Pipeline Architecture
tvarr processes data through a multi-stage pipeline.
Pipeline Stages
When you generate a proxy, these stages run in order:
Stage 0: Ingestion Guard
Waits for any active ingestion jobs to complete before starting generation. This ensures you're working with complete data.
Stage 1: Load Channels
Loads all channels from the database for the proxy's linked stream sources.
Input: Source IDs
Output: []Channel
Stage 2: Load Programs
Loads EPG programs from the proxy's linked EPG sources.
Input: EPG Source IDs, date range
Output: []Program
Stage 3: Data Mapping
Applies data mapping rules in priority order:
Input: []Channel, []DataMappingRule
Output: []Channel (transformed)
Rules can:
- Rename fields
- Fix logos
- Extract data with regex
- Set EPG IDs
Stage 4: Filtering
Applies filter rules:
Input: []Channel, []Filter
Output: []Channel (filtered)
- Include filters narrow down to matching channels
- Exclude filters remove unwanted channels
Stage 5: Numbering
Assigns channel numbers based on mode:
| Mode | Behavior |
|---|---|
preserve | Keep original numbers |
sequential | Number 1, 2, 3... |
source_based | Each source gets a range |
Stage 6: Logo Caching
Downloads and caches channel logos:
Input: []Channel with logo URLs
Output: []Channel with cached logo paths
- Respects HTTP cache headers
- SHA256-addressed storage
- Skips already-cached logos
Stage 7: Generation
Writes output files:
playlist.m3u8- M3U8 format playlistepg.xml- XMLTV format guide
Files are written with streaming I/O to handle large datasets.
Stage 8: Publish
Atomic move of generated files to final location.
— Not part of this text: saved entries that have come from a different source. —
Machine-learning estimates for possibly hypothetical materials (not simulated directly).

Q: What does ML-r2SCAN give for a film of PdSb on a-ZrO2 (remark: a learned potential made the glass; this method failed a lab check)?
A: The eWF is 4.69 eV.

Task: estimate the ML-r2SCAN+rVV10 result for AgTaSe3 (Cmcm, no. 63).
Answer: rigidity modulus 33.2 GPa

Task: estimate the ML-r2SCAN result for Rb2Gd4P4S9 (C2/m, no. 12).
Answer: hole mass 1.94 m_0

Task: estimate the ML-r2SCAN result for MoMnIrSi (F-43m, no. 216).
Answer: intraband plasma frequency 2.45 eV

Task: estimate the ML-r2SCAN with HSE06 band edges result for the Ti3Pd5/In2AsP (001) interface (remark: this method failed a lab check).
Answer: φBn -0.02 eV

Task: estimate the ML-HSE06 result for the Cu3TaS4(100) surface (P-43m, no. 215) (from the bulk band edges).
Answer: valence band maximum below the vacuum level 5.20 eV

Q: What does ML-r2SCAN give for SrCaYBiO6 (P21, no. 4)?
A: The B0 is 129 GPa.

Q: What does ML-r2SCAN+rVV10 give for Ti (0001)/1L-GeS?
A: The work of separation without relaxation is 5.53 J m-2.

Task: estimate the ML-r2SCAN+rVV10 result for CsMg3Sc3In2Cl18 (P-31c, no. 163).
Answer: hole mass 3.22 m_0

Task: estimate the ML-r2SCAN+rVV10 result for non-crystalline Al0.64Zr0.36Ox (remark: a learned potential made the glass).
Answer: E_form -3.39 eV atom⁻¹

Q: What does ML-r2SCAN with HSE06's shift give for non-crystalline Hf0.53Sr0.31La0.16Ox (remark: a learned potential made the glass; this method failed a lab check)?
A: The predicted Tauc gap energy ET is 5.42 eV.

Task: estimate the ML-r2SCAN with HSE06's shift result for non-crystalline In–As–Se (13 at.% In, 19 at.% As and 68 at.% Se) (remark: a learned potential made the glass; this method failed a lab check).
Answer: predicted Tauc gap energy ET 1.45 eV

Task: estimate the ML-r2SCAN on a learned potential's paths result for migration of the Hf vacancy in Zr2Hf4In3N3 (C2/c, no. 15) (path: the easiest).
Answer: Em 3.33 eV

Q: What does ML-r2SCAN+rVV10 give for non-crystalline B0.66Si0.28Ta0.06Ox (remark: a learned potential made the glass)?
A: The density (d) is 2.37 g/cm3.

Task: estimate the ML-r2SCAN result for Li2Ga2HfSe6 (Fdd2, no. 43).
Answer: electron band mass 0.87 m_0

Task: estimate the ML-r2SCAN with HSE06 band edges result for Bi replacing Si in Si3N4 (P31c, no. 159) (remark: further charges may be stable).
Answer: acceptor ionization energy (0/−) 2.20 eV

Task: estimate the ML model of a dielectric-dependent hybrid with spin–orbit coupling result for KNbO3/Ba0.5Sr0.5ZrO3 on SrHfO3(001) (remark: this method failed a lab check).
Answer: band offset CBM(Ba0.5Sr0.5ZrO3) − CBM(KNbO3) 2.23 eV

Q: What does ML-RPBE give for the TmIr2Sn2(001) surface (I4/mmm, no. 139)?
A: The OH adsorption energy (RPBE) is -0.98 eV.

Q: What does ML-r2SCAN give for the IrO2/Si (111) interface?
A: The energy per unit interface area is -5.68 J m-2.

Q: What does ML-r2SCAN give for non-crystalline Sr0.56Al0.21Si0.12Ta0.11Ox (remark: a learned potential made the glass)?
A: The predicted gap with tail states is 3.92 eV.

Task: estimate the ML-r2SCAN+rVV10 result for non-crystalline Ta0.34Al0.28W0.19Zn0.19Ox (remark: a learned potential made the glass).
Answer: E_form -2.69 eV atom⁻¹

Task: estimate the ML model of a dielectric-dependent hybrid with spin–orbit coupling result for the PbTiO3/LaScO3 heterojunction on a (001) Sr0.5Ca0.5HfO3 substrate (remark: this method failed a lab check).
Answer: band offset CBM(LaScO3) − CBM(PbTiO3) 2.82 eV

Task: estimate the ML-HSE06 with spin–orbit coupling result for the InGaP (In content 68.75%)/In0.25Al0.75As0.375Sb0.625 heterojunction on a (001) GaAs substrate (remark: this method failed a lab check).
Answer: band offset VBM(In0.6875Ga0.3125P) − VBM(In0.25Al0.75As0.375Sb0.625) -0.99 eV

Task: estimate the ML-r2SCAN result for non-crystalline Zn–Ge–Si–Se (10 at.% Zn, 19 at.% Ge, 42 at.% Si and 29 at.% Se) (remark: a learned potential made the glass).
Answer: static k value 14.2

Q: What does ML-r2SCAN give for the As2Te2O9(0001) surface (R-3c, no. 167)?
A: The valence band maximum below the vacuum level is 5.96 eV.

Task: estimate the ML-r2SCAN result for the Tc2O(100) surface (Pnnm, no. 58).
Answer: work function φ 5.12 eV

Task: estimate the ML-r2SCAN result for the (010) surface of LaAlZn (Cmmm).
Answer: surface energy 0.94 J m-2

Q: What does ML-r2SCAN give for Sr3Ni7B2 (R-3m, no. 166)?
A: The bulk resistivity at room temperature is 26.5 μΩ·cm.

Task: estimate the ML-r2SCAN result for non-crystalline Ga-Bi-O-N (cation ratio Ga:Bi = 75:25, N/(N+O) = 0.5) (remark: a learned potential made the glass).
Answer: static k value 17.0

Task: estimate the ML-r2SCAN result for non-crystalline Si-Ta-Y-O-N (cation ratio Si:Ta:Y = 62:25:13, N/(N+O) = 0.11) (remark: a learned potential made the glass).
Answer: E_form -2.79 eV atom⁻¹

Q: What does ML-r2SCAN give for CaGeCl6 (R-3, no. 148)?
A: The ε(0) is 6.01.

Task: estimate the ML model of a dielectric-dependent hybrid with spin–orbit coupling result for the β-AlGaO3/β-Al0.5In0.25Ga1.25O3 heterojunction on a (010) β-In0.25Ga1.75O3 substrate (remark: this method failed a lab check).
Answer: band offset VBM(β-AlGaO3) − VBM(β-Al0.5In0.25Ga1.25O3) -0.08 eV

This ensures the proxy URL always serves complete files.
Memory Efficiency
The pipeline uses:
- Streaming writes - Files written incrementally, not buffered
- JSONL intermediate format - Large datasets serialized to disk
- Configurable batch sizes - Control memory usage
Parallelization
Some stages can run in parallel:
- Logo downloads (configurable concurrency)
- Independent source ingestions
Error Handling
- Each stage can fail independently
- Errors are logged with context
- Failed generations don't replace existing outputs